The annual performance review, disliked in most companies by those being reviewed. But what if you turned it on it’s head, and instead of the employee being reviewed it was the company? Is Amazon’s adoption of a Zappos people practice just that, and if it was adopted by business in general, what might be the impact in the workplace? Harvard Business Review reports on an item found in Jeff Bezos’ annual letter to shareholders….
Bezos’s letter unveiled his well-named Pay to Quit program, in which the company offers fulfillment-center employees one-time payments to leave Amazon. Each employee gets the offer once a year. The first time, it’s for $2,000. The offer increases by $1,000 each year after that up to a maximum of $5,000.
Add another zero the end of the numbers to get a rough idea of what it’d be worth in South Africa, and suddenly you’ve got a pretty decent incentive to leave, if it was something you were thinking about anyway. But why do this? It’s not an initiative to downsize the business and get rid of people to save money. This practice, that was developed by Zappos, is aimed at encouraging those people who are sitting on the fence to move on.
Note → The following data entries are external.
Crystal; Space group; Case; Method; Remark; Result
Sr2AgZn4B3; P-4m2; -; ML-r²SCAN; -; bare plasma frequency ω_pl 4.1 eV
crystalline HfW/a-HfSiO4 gate stack; -; -; ML-r²SCAN; "a learned potential made the glass; this method failed a lab check"; effective work function (EWF) 4.0 eV
Pd6Rh5; P21/m; Pd and Rh on each other's sites, charge: 0; ML-r²SCAN; -; total energy change on exchanging the positions of two nearby atoms -0.2 eV
In(101) on CrB-type YSi(010); -; -; ML-r²SCAN+rVV10; this method failed a lab check; work of interfacial separation per unit area 1.6 J m-2
BN3Ti4; R-3m, #166; (01-15) surface plane; ML-r²SCAN; -; vacuum work function 3.3 eV
Pt8Sb2Zn; C2/m, #12; -; ML-r²SCAN; -; heat of formation -0.3 eV atom⁻¹
BGe3V5; P63/mcm, #193; (0001) surface plane; ML-r²SCAN; -; vacuum work function 3.8 eV
CaSn2O3; P1; Sn and Ca on each other's sites, charge: 0; ML-r²SCAN+rVV10; -; total energy change on exchanging the positions of two nearby atoms 1.0 eV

# Predictions of a model fitted to DFT for materials that may not exist

With ML-r2SCAN+rVV10, we obtain for In3Ag4HgTe6P2 [#227] a tensile modulus of 36.0 GPa.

Estimates, from a fitted model

Table. ML-estimated band gap [eV].
InTeF: 1.71
FeSI: 1.61
Ge2B5BrO9: 4.37
BaSrMnReO6: 0.76
SnH5CI0.95Br2.05N2: 2.12
Tb3YO6: 4.78
Lu0.86Tb0.14VO4: 3.69
CdS0.92Ga0.08: 2.21
RbCeTe1.97Se0.03: 1.98
Mg2ScGaTe5: 1.10
Hf2Cr3Ag4BiS12: 0.88
Sc0.81Yb1.19Si2O7: 4.17
Ce2CdS4: 2.22
Cs4BiSbI12: 1.74
Cs1.5Rb0.5InBr6: 3.11
SmH3 (samarium trihydride): 2.48
Zn0.1Cd0.4In2.25Ag0.25Te4: 0.79
SmSbS4: 1.84
TlFe0.51Cu1.49Se2: 0.76
SiO1.33Te0.67: 3.69
Al0.9In0.1P3N3Br3Cl6: 3.60
K6Zn0.67Cd0.33S4: 2.99
Ba0.04Sr1.96MnGe2O7: 3.51
monoclinic NaSmP1.8As0.2S6 [P21/c, monoclinic]: 2.49
BaSb3: 0.37
K0.05Rb0.95LaW2O8: 4.25
orthorhombic Rb2ZnSe2 [Ibam, orthorhombic]: 3.37
KCaPO4: 7.66
Li2FeGeSe4: 1.58
LaZn3Sb3: 0.07
Sr2VSbO7: 3.11
rhombohedral Ga1.45Fe0.55O3 [R-3c, rhombohedral]: 2.78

# Machine-learning estimates for real and hypothetical materials

Within ML-r2SCAN meta-GGA, a (11-20)-oriented surface of Mg3N (magnesium nitride) (space group #167) is found to have a work function of 3.36 eV.

Y5Si3 on a N-terminated diamond(001) substrate was studied in ML-r2SCAN meta-GGA, where its interface energy equals 1.47 J/m².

Learned estimates of DFT results.

We ran ML-r²SCAN+rVV10 with HSE06 band edges on monolayer GeSe on VSe2 (remark: this method failed a lab check) and found that its Schottky barrier Φ_n is 1.68 eV.
When the In0.25Al0.75As0.125P0.875/GaAs1−xPx (x = 0.5) heterojunction, (001) orientation, at the in-plane lattice constant of GaAs is calculated with ML-HSE06 + SOC (remark: this method failed a lab check), the conduction band step from the first layer to the second layer is 0.30 eV.
We ran ML-DFT-r2SCAN on tantalum-oxygen-hydrogen glass (49 at.% Ta, 10 at.% O and 41 at.% H, ρ = 2.176 g/cm³) (remark: a learned potential made the glass) and found that its static dielectric constant is 16.6.
When the tetragonal CrY2PO4 (100) surface (space group I-4m2, #119) is calculated with ML-DFT-r2SCAN, the E_surf is 1.04 J m⁻².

Learned estimates of DFT results for real and hypothetical materials (not first-principles results).

Calculations on K2Mg3H8 (C2/m, #12) with ML-DFT-HSE06 yield a sub-gap reflectivity R of 0.069.
Calculations on Y6Zn5Ag (Cmmm, #65) with ML-DFT-r2SCAN yield a visible light transmittance of a 10 nm film of 29.5 %.
Calculations on ScNi2B4 (Immm, #71) with ML-DFT-r2SCAN yield a stiffness coefficient c66 of 153.7 GPa.
Calculations on HoMo3Ru2C2 (P3m1) with ML-DFT-r2SCAN yield a reflectance at 633 nm of 62.0 %.
Calculations on Ga0.8125Al0.1875N/In0.0625Al0.6875Ga0.25N, coherently strained to (10−10)-oriented GaN with ML-HSE06 + spin-orbit coupling yield an estimated band gap of the first layer of 3.50 eV.
With ML-DFT-r2SCAN, we obtain for Ti2PtAs2 (P1, #1) a Pugh ratio (K/G) of 2.51.
Calculations on K2NiPd2O6 (C2/m, #12) with ML-r²SCAN+U shifted to the HSE06 gap yield a photon energy hν at the 10 per micron onset of direct absorption of 3.24 eV.
Calculations on MgMnAl2O6 (Cc, #9) with ML-r²SCAN+U+rVV10 yield an energetic preference for ferromagnetism over the lowest-lying alternative ordering of -2 meV per magnetic atom.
Crystal & Space group & Functional & Bulk modulus [GPa] \\
\hline
tetragonal RbAl5P4Te2 & P-421m & ML-r2SCAN & 53 \\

The first (and most obvious) answer is that unhappy people make for unsuccessful companies. As Bezos notes in his letter, “In the long run, an employee staying somewhere they don’t want to be isn’t healthy for the employee or the company.” This is not, it should be stressed, an indictment of the organization or people who choose to leave. Great companies are great precisely because they stand for something special, different, distinctive. That means, almost by definition, that they are not for everybody. It takes a certain personality type to thrive in the extroverted, almost theatrical, culture of Zappos, or the driven, no-nonsense culture at Amazon. If there isn’t the right fit, it makes perfect sense to quit.
But the more valuable role of these offers may be their impact on the employees who choose to stay. Once a year at Amazon, front-line employees, whose jobs are anything but glamorous, get a chance to sit back, reflect, and choose whether to re-commit to the company and their colleagues. In a sense, Pay to Quit is an annual performance review of the company by its employees: Can I imagine not working in this department, with these people, for this company? It is they who are making the call, they who are choosing not to take the money and run — which creates a deeper sense of engagement and affiliation.